The awe of witnessing the Great Wildebeest Migration can be topped by only one thing: seeing the migrating wildebeest calving. If you visit the Serengeti during February and March, you’ll get to witness this show of nature – one of Tanzania’s best safari experiences.

It was February, and we’d come to the Serengeti to see the amazing spectacle of wildebeest calving. Mobile migration camps follow the herds throughout the year and position themselves close to the wildebeest during calving season.

We chose a beautiful, permanent tented Lodge/camp in a remote part of the southern Serengeti. It had large tents of wood and canvas, offering a true Out of Africa safari experience. Our camp was very intimate, with only eight guest tents, each with en-suite bathroom and a common area for meals and relaxing between game drives. From our private verandah, we could enjoy a morning cup of tea or coffee while keeping our eyes peeled for game.

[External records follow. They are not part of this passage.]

Relaxed structures: P63/mmc Ti(0001) on Fm-3m SrF2(111)

13 cells of Ti(0001) on 7 of SrF2(111), with [52-70] along [2-31]; the film is strained by +2.2% and +2.2% in the plane and −1.4% along its normal. The learned potential PET-MAD placed the film on the substrate, for up to three pairs of terminations. DFT then relaxed up to 6 Å on each side of the interface, with the rest of the substrate held and the rest of the film rigid, and the same atoms of each slab alone.

The interface (F84Sr42Ti65), relaxed in r2SCAN+rVV10:
191
Lattice="-2.0414 10.6073 0 -8.1655 -7.0715 0 0 0 43.2" pbc="T T F"
F -6.12 -3.534 6.811
F -8.161 0.002 6.811
F -4.078 0.002 6.811
F -10.203 3.538 6.811
F -6.12 3.538 6.811
F -2.037 3.538 6.811
F -4.078 7.074 6.811
Sr -8.164 -2.358 7.626
Sr -4.081 -2.358 7.626
Sr -6.122 1.178 7.626
Sr -2.039 1.178 7.626
Sr -8.164 4.714 7.626
Sr -4.081 4.714 7.626
Sr -2.039 8.249 7.626
F -8.162 -4.715 8.465
F -6.12 -1.179 8.465
F -2.038 -1.179 8.465
F -8.162 2.357 8.465
F -4.079 2.357 8.465
F -6.12 5.893 8.465
F -2.038 5.893 8.465
F -8.164 -2.356 10.103
F -4.081 -2.356 10.103
F -6.123 1.18 10.103
F -2.04 1.18 10.103
F -8.164 4.716 10.103
F -4.081 4.716 10.103
F -2.04 8.252 10.103
Sr -8.168 -4.714 10.943
Sr -6.126 -1.178 10.943
Sr -2.043 -1.178 10.943
Sr -8.168 2.357 10.943
Sr -4.085 2.357 10.943
Sr -6.126 5.893 10.943
Sr -2.043 5.893 10.943
F -6.124 -3.536 11.779
F -8.165 0 11.779
F -4.083 0 11.779
F 0 0 11.779
F -6.124 3.536 11.779
F -2.041 3.536 11.779
F -4.083 7.072 11.779
F -8.165 -4.714 13.446
F -6.124 -1.179 13.446
F -2.041 -1.179 13.446
F -8.165 2.357 13.446
F -4.083 2.357 13.446
F -6.124 5.893 13.446
F -2.041 5.893 13.446
Sr -6.124 -3.536 14.279
Sr -8.165 0 14.279
Sr -4.083 0 14.279
Sr 0 0 14.279
Sr -6.124 3.536 14.279
Sr -2.041 3.536 14.279
Sr -4.083 7.072 14.279
F -8.165 -2.357 15.113
F -4.083 -2.357 15.113
F -6.124 1.179 15.113
F -2.041 1.179 15.113
F -8.165 4.714 15.113
F -4.083 4.714 15.113
F -2.041 8.25 15.113
F -6.124 -3.536 16.779
F -8.165 0 16.779
F -4.083 0 16.779
F 0 0 16.779
F -6.124 3.536 16.779
F -2.041 3.536 16.779
F -4.083 7.072 16.779
Sr -8.165 -2.357 17.613
Sr -4.083 -2.357 17.613
Sr -6.124 1.179 17.613
Sr -2.041 1.179 17.613
Sr -8.165 4.714 17.613
Sr -4.083 4.714 17.613
Sr -2.041 8.25 17.613
F -8.165 -4.714 18.446
F -6.124 -1.179 18.446
F -2.041 -1.179 18.446
F -8.165 2.357 18.446
F -4.083 2.357 18.446
F -6.124 5.893 18.446
F -2.041 5.893 18.446
F -8.165 -2.357 20.113
F -4.083 -2.357 20.113
F -6.124 1.179 20.113
F -2.041 1.179 20.113
F -8.165 4.714 20.113
F -4.083 4.714 20.113
F -2.041 8.25 20.113
Sr -8.158 -4.702 20.889
Sr -2.056 -1.176 20.932
Sr -8.15 2.328 20.946
Sr -6.096 5.887 20.945
Sr -6.124 -1.154 20.97
Sr -4.098 2.355 20.959
Sr -2.054 5.906 20.96
F -6.071 -3.516 21.727
F -10.18 3.518 21.706
F -2.071 3.542 21.741
F -8.2 -0.034 21.825
F -4.076 0.024 21.812
F -6.14 3.541 21.783
F -4.076 7.099 21.808
F -8.146 -4.678 23.291
F -2.054 -1.14 23.41
F -6.117 -1.069 23.485
F -8.048 2.262 23.464
F -4.167 2.397 23.503
F -5.979 5.828 23.482
F -2.139 5.872 23.517
Sr -8.12 -7.012 24.124
Sr -6.047 -3.512 24.177
Sr -2.01 3.51 24.213
Sr -6.207 3.549 24.338
Sr -8.236 -0.09 24.425
Sr -4.001 -0.003 24.391
Sr -4.073 7.209 24.378
F -8.111 -2.603 25.022
F -1.821 1.256 25.007
F -8.297 4.802 24.989
F -2.02 8.473 25.02
F -4.138 -2.41 25.172
F -5.892 0.811 25.851
F -4.174 5.325 26.219
Ti -7.921 -2.96 27.114
Ti -1.754 1.54 27.138
Ti -8.348 4.916 27.15
Ti -2.108 8.915 27.113
Ti -4.938 -3.178 27.384
Ti -6.31 -0.607 27.485
Ti -4.529 1.704 27.507
Ti -7.453 2.171 27.581
Ti -2.769 4.088 27.556
Ti -5.692 4.593 27.588
Ti -2.837 -0.94 27.685
Ti -3.768 6.865 27.696
Ti -9.139 -0.566 27.819
Ti -8.203 -6.63 29.25
Ti -6.455 -4.126 29.553
Ti -4.694 -1.577 29.616
Ti -1.14 3.168 29.572
Ti -5.584 6.354 29.623
Ti -7.6 -1.559 29.711
Ti -2.915 0.917 29.653
Ti -6.062 1.005 29.666
Ti -8.995 1.347 29.699
Ti -4.359 3.485 29.659
Ti -7.31 3.827 29.693
Ti -3.632 8.665 29.735
Ti -2.597 5.763 29.789
Ti -4.871 -3.395 31.923
Ti -7.855 -3.123 31.923
Ti -3.144 -0.947 31.923
Ti -6.127 -0.675 31.923
Ti -9.111 -0.403 31.923
Ti -1.417 1.501 31.923
Ti -4.4 1.773 31.923
Ti -7.384 2.045 31.923
Ti -2.673 4.221 31.923
Ti -5.656 4.493 31.923
Ti -8.64 4.764 31.923
Ti -3.929 6.94 31.923
Ti -2.202 9.388 31.923
Ti -8.168 -6.569 34.251
Ti -6.441 -4.121 34.251
Ti -4.713 -1.673 34.251
Ti -7.697 -1.401 34.251
Ti -2.986 0.774 34.251
Ti -5.97 1.046 34.251
Ti -8.953 1.319 34.251
Ti -1.259 3.222 34.251
Ti -4.242 3.494 34.251
Ti -7.226 3.766 34.251
Ti -2.515 5.942 34.251
Ti -5.499 6.214 34.251
Ti -3.771 8.662 34.251
Ti -4.879 -3.404 36.389
Ti -7.862 -3.132 36.389
Ti -3.151 -0.956 36.389
Ti -6.135 -0.684 36.389
Ti -9.118 -0.412 36.389
Ti -1.424 1.492 36.389
Ti -4.408 1.764 36.389
Ti -7.391 2.036 36.389
Ti -2.68 4.211 36.389
Ti -5.664 4.483 36.389
Ti -8.648 4.755 36.389
Ti -3.937 6.931 36.389
Ti -2.209 9.379 36.389

The strained slab of P63/mmc Ti(0001) alone (Ti65), relaxed in r2SCAN+rVV10:
65
Lattice="-2.0414 10.6073 0 -8.1655 -7.0715 0 0 0 22.4" pbc="T T F"
Ti -4.804 -3.374 6.766
Ti -7.784 -3.1 6.77
Ti -3.074 -0.923 6.769
Ti -6.059 -0.654 6.767
Ti -9.041 -0.381 6.768
Ti -1.348 1.523 6.768
Ti -4.33 1.796 6.77
Ti -7.312 2.068 6.769
Ti -2.602 4.247 6.768
Ti -5.588 4.515 6.766
Ti -8.569 4.786 6.771
Ti -3.859 6.963 6.771
Ti -2.136 9.412 6.767
Ti -8.101 -6.542 8.884
Ti -6.371 -4.094 8.885
Ti -4.646 -1.648 8.882
Ti -7.63 -1.373 8.885
Ti -2.918 0.802 8.885
Ti -5.901 1.071 8.884
Ti -8.887 1.347 8.882
Ti -1.192 3.248 8.883
Ti -4.175 3.524 8.883
Ti -7.155 3.793 8.885
Ti -2.446 5.97 8.886
Ti -5.432 6.241 8.883
Ti -3.703 8.689 8.885
Ti -4.795 -3.367 11.201
Ti -7.779 -3.095 11.201
Ti -3.068 -0.919 11.201
Ti -6.051 -0.647 11.201
Ti -9.035 -0.375 11.201
Ti -1.341 1.529 11.201
Ti -4.324 1.801 11.201
Ti -7.308 2.073 11.201
Ti -2.597 4.249 11.201
Ti -5.58 4.521 11.201
Ti -8.564 4.793 11.201
Ti -3.853 6.969 11.201
Ti -2.126 9.416 11.201
Ti -8.092 -6.541 13.529
Ti -6.365 -4.093 13.529
Ti -4.637 -1.645 13.529
Ti -7.621 -1.373 13.529
Ti -2.91 0.803 13.529
Ti -5.894 1.075 13.529
Ti -8.877 1.347 13.529
Ti -1.183 3.251 13.529
Ti -4.166 3.523 13.529
Ti -7.15 3.795 13.529
Ti -2.439 5.97 13.529
Ti -5.423 6.242 13.529
Ti -3.695 8.69 13.529
Ti -4.803 -3.376 15.667
Ti -7.786 -3.104 15.667
Ti -3.075 -0.928 15.667
Ti -6.059 -0.656 15.667
Ti -9.043 -0.384 15.667
Ti -1.348 1.52 15.667
Ti -4.332 1.792 15.667
Ti -7.315 2.064 15.667
Ti -2.604 4.24 15.667
Ti -5.588 4.512 15.667
Ti -8.572 4.784 15.667
Ti -3.861 6.959 15.667
Ti -2.133 9.407 15.667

On our first morning we set out early, thrilled at the prospect of witnessing the wildebeest calving. We headed towards the plains in an open game-drive vehicle. As we drove our guide, Paul, set the scene for us: ‘The principal players in this incredible drama are the wildebeest, numbering about 1.7 million, with supporting roles for some 400,000 Thomson’s gazelle, 300,000 zebra and 12,000 eland.’

‘Pregnant wildebeest are attracted to the calcium and magnesium-rich grass, which is good for milk production. Wildebeest calving occurs from late January to mid March, when more than 80% of the females give birth over a period of a few weeks. Never far away are the carnivores. Lion, hyena, leopard, cheetah and lesser predators await the annual calving with eager anticipation.’

‘In reality there’s no such single entity as “the migration”. The wildebeest are the migration – there is neither start nor finish to their endless search for food and water, as they circle the Serengeti-Mara ecosystem in a relentless round of life and death. The only beginning, I suppose, is the moment of birth.’

And we were here to see the greatest birthing of all on the short-grass plains at the southernmost extent of the wildebeests’ range. We drove onto the plain and into an enormous herd of wildebeest that stretched in every direction as far as the eye could see. They hardly paid our vehicle any attention.